NPR logo Attacking Democrats Without Leaving A Trace

American Issues Project

Attacking Democrats Without Leaving A Trace

The American Issues Project, which burst into the presidential campaign in August with multi-million-dollar attack ads tying Barack Obama to former Weatherman radical Bill Ayres, is back.

The group's new million-dollar ad buy, though, takes a very different tack. It blames the economic crisis on congressional Democrats, tracing the meltdown to such "Senate liberals" as Majority Leader Harry Reid (D-NV) and Sen. Chris Dodd (D-CT). (Note: Reid and Dodd aren't up for reelection.) The ad concludes with the (grammatically iffy) question, "Who should you trust on the economy?" It comes as Democrats, from Obama to Senate and House candidates, seem to rise in the polls every time the Dow Jones falls.

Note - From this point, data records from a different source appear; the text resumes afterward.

Relaxed structures: GaAs0.25Sb0.75/In0.1875Al0.25Ga0.5625As0.3125Sb0.6875 on InP(001)

Each layer is strained to the substrate's lattice, and an alloy is one quasirandom cell.

Bulk In0.1875Al0.25Ga0.5625As0.3125Sb0.6875, strained in its (001) plane (4 Al, 5 As, 9 Ga, 3 In and 11 Sb atoms), relaxed in r2SCAN+rVV10:
32
Lattice="8.3226 0 0 0 8.3226 0 0 0 12.4371" pbc="T T T"
Ga 4.18 4.171 0.596
Ga 8.304 4.271 0.667
In 4.089 8.318 0.706
Ga 0.064 8.232 0.771
Sb 2.078 4.175 2.214
Sb 6.241 4.181 2.23
As 1.979 8.294 2.287
Sb 6.326 8.306 2.331
Al 2.006 1.966 3.728
Ga 6.301 2.109 3.821
Ga 6.28 6.215 3.848
Ga 2.023 6.327 3.758
Sb 4.145 2.031 5.254
Sb 4.139 6.291 5.261
Sb -0.001 2.049 5.48
Sb 8.321 6.267 5.474
Ga 0.006 4.161 7.016
In 4.132 4.172 6.97
In 4.266 8.309 7.112
Al 8.204 8.32 7.166
Sb 1.996 4.189 8.678
Sb 6.306 4.173 8.663
Sb 2.019 8.307 8.706
As 6.308 8.303 8.748
Ga 6.214 2.006 10.159
Al 2.173 2.101 10.219
Ga 6.287 6.307 10.23
Al 2.061 6.235 10.31
As 4.195 2.143 11.595
As 4.181 6.183 11.59
Sb 0.012 2.058 11.709
As 0.003 6.282 11.696

A superlattice of the two layers (5 Al, 12 As, 39 Ga, 4 In and 36 Sb atoms), relaxed in r2SCAN:
96
Lattice="8.3226 0 0 0 8.3226 0 0 0 36.9316" pbc="T T T"
Ga 4.123 4.116 0.7
Ga 0.037 4.169 0.679
Ga 4.055 0.042 0.83
Ga 0.1 8.315 0.761
Sb 6.258 4.138 2.219
As 2.049 0.028 2.279
Sb 6.265 0.013 2.258
Sb 2.064 4.149 2.286
Ga 2.077 6.346 3.717
Ga 1.987 1.995 3.787
Ga 6.351 2.083 3.84
Ga 6.239 6.229 3.776
As 0.017 2.063 5.287
Sb 4.157 2.067 5.271
Sb 0.01 6.251 5.317
Sb 4.145 6.255 5.322
Ga 8.32 0.111 6.787
Ga 0.012 4.043 6.767
Ga 4.166 0.029 6.867
Ga 4.145 4.131 6.851
Sb 2.065 0.054 8.389
Sb 6.259 0.057 8.389
Sb 2.058 4.102 8.394
Sb 6.258 4.105 8.391
Ga 2.068 6.24 9.861
Ga 6.252 6.256 9.873
Ga 2.081 2.077 10.049
Ga 6.237 2.063 10.062
As 0.008 2.054 11.426
As 4.148 2.064 11.437
Sb 0.007 6.265 11.429
Sb 4.151 6.253 11.435
Ga 8.31 4.058 12.823
Ga 0.072 0.102 12.937
Ga 4.073 0.114 12.948
Ga 4.17 4.044 12.882
As 2.062 0.076 14.401
Sb 6.245 0.06 14.444
Sb 2.048 4.121 14.387
Sb 6.273 4.099 14.445
Ga 2.067 6.347 15.777
Ga 1.997 2.014 15.946
Ga 6.249 6.247 15.928
Ga 6.35 2.071 16.1
Sb 4.109 6.212 17.408
Sb 0.048 6.276 17.44
As 0.062 2.039 17.491
Sb 4.124 2.115 17.477
Ga 0.054 4.071 18.881
Ga 0.07 0.08 18.999
Ga 4.103 4.179 19.041
In 4.055 8.305 19.196
Sb 6.294 4.145 20.484
As 1.898 0.015 20.649
Sb 6.383 0.023 20.65
Sb 2.014 4.154 20.609
Al 1.995 1.966 22.124
Ga 6.356 6.198 22.1
Ga 1.955 6.347 22.088
Ga 6.3 2.132 22.161
Sb 4.164 6.295 23.483
Sb 4.154 2.036 23.604
Sb 8.304 2.053 23.839
Sb 8.306 6.269 23.833
In 4.13 4.216 25.265
Ga 0.005 4.161 25.357
In 4.274 8.272 25.408
Al 8.197 0.001 25.506
Sb 2.004 4.195 26.996
Sb 6.298 4.181 26.977
Sb 2.027 8.299 27.023
As 6.302 8.296 27.065
Ga 6.218 2.007 28.46
Al 2.169 2.102 28.534
Ga 6.294 6.307 28.542
Al 2.054 6.232 28.633
As 4.204 2.146 29.882
As 4.191 6.179 29.878
Sb 0.003 2.058 30.038
As 8.317 6.278 30.027
Ga 4.214 4.17 31.309
In 4.098 8.318 31.405
Ga 8.279 4.273 31.451
Ga 0.065 8.223 31.546
Sb 2.121 4.179 32.899
Sb 6.206 4.188 33.03
As 2.026 8.281 33.011
Sb 6.291 8.298 33.076
Al 2.064 1.985 34.393
Ga 2.113 6.298 34.46
Ga 6.257 2.077 34.589
Ga 6.203 6.248 34.647
Sb 4.105 2.037 36.064
Sb 0.057 2.065 36.091
Sb 0.053 6.257 36.077
Sb 4.099 6.278 36.171
Relaxed structures: Cr3Au5

Biaxial strain was applied to Cr3Au5 in the (001) plane. Positive strain is tensile. Indices refer to the conventional cell of the ordered crystal (Cmmm). On the tetragonal axes of the simpler crystal in which Cr and Au aren't told apart, (001) is of the type {110}. The atoms and the rest of the lattice relaxed, so that the only stress is the imposed one.

Cr3Au5 (Cmmm), -3% biaxial strain in the (001) plane, spin-polarized, not the ground state, relaxed in PBEsol (VASP):
{"group": "Cmmm", "cell": {"a": 7.003, "b": 8.191, "c": 4.441}, "sites": [["Au", "2b", 0, 0.5, 0], ["Au", "4e", 0.25, 0.25, 0], ["Au", "4h", 0.2147, 0, 0.5], ["Cr", "2a", 0, 0, 0], ["Cr", "4j", 0, 0.2758, 0.5]]}

Cr3Au5 (Cmmm), -1.5% biaxial strain in the (001) plane, spin-polarized, not the ground state, relaxed in PBEsol (VASP):
{"group": "Cmmm", "cell": {"a": 7.111, "b": 8.317, "c": 4.362}, "sites": [["Au", "2b", 0, 0.5, 0], ["Au", "4e", 0.25, 0.25, 0], ["Au", "4h", 0.2183, 0, 0.5], ["Cr", "2a", 0, 0, 0], ["Cr", "4j", 0, 0.2724, 0.5]]}

Cr3Au5 (Cmmm), +1.5% biaxial strain in the (001) plane, spin-polarized, not the ground state, relaxed in PBEsol (VASP):
{"group": "Cmmm", "cell": {"a": 7.328, "b": 8.571, "c": 4.204}, "sites": [["Au", "2b", 0, 0.5, 0], ["Au", "4e", 0.25, 0.25, 0], ["Au", "4h", 0.2246, 0, 0.5], ["Cr", "2a", 0, 0, 0], ["Cr", "4j", 0, 0.267, 0.5]]}

Cr3Au5 (Cmmm), +3% biaxial strain in the (001) plane, spin-polarized, not the ground state, relaxed in PBEsol (VASP):
{"group": "Cmmm", "cell": {"a": 7.436, "b": 8.697, "c": 4.122}, "sites": [["Au", "2b", 0, 0.5, 0], ["Au", "4e", 0.25, 0.25, 0], ["Au", "4h", 0.2271, 0, 0.5], ["Cr", "2a", 0, 0, 0], ["Cr", "4j", 0, 0.2651, 0.5]]}

Cr3Au5 (Cmmm), +3% biaxial strain in the (001) plane, other dimensions held, spin-polarized, not the ground state, relaxed in PBEsol (VASP):
{"group": "Cmmm", "cell": {"a": 7.436, "b": 8.697, "c": 4.284}, "sites": [["Au", "2b", 0, 0.5, 0], ["Au", "4e", 0.25, 0.25, 0], ["Au", "4h", 0.2233, 0, 0.5], ["Cr", "2a", 0, 0, 0], ["Cr", "4j", 0, 0.2686, 0.5]]}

Talk about a brilliant strategy. The ad raises doubts about all Democrats — "liberals protect corruption" — without actually naming any candidates. That means the American Issues Project doesn't need to file any papers showing who footed the bill. Because AIP's previous ad attacked Obama, the group had to disclose that Texas billionaire Harold Simmons bankrolled it. An AIP spokesman confirmed that won't be happening this time around.

There's another benefit as well. As a 501(c)(4) group, American Issues Project can do unlimited amounts of issue advocacy but would jeapordize its tax-exempt status if political work became its primary activity. So AIP can say this ad is about issues, not candidates, thereby protecting its tax status, and it can still implicitly criticize candidates at the same time.

The smart strategy is no accident. The group counts as consultants two GOP operatives connected to the most influential conservative groups of the 2004 presidential election. There's Chris LaCivita, who worked with Swift Boat Veterans for Truth, and Tony Feather, who co-founded Progress for America.

With brains like these, no wonder AIP has figured out how to have its cake and eat it too.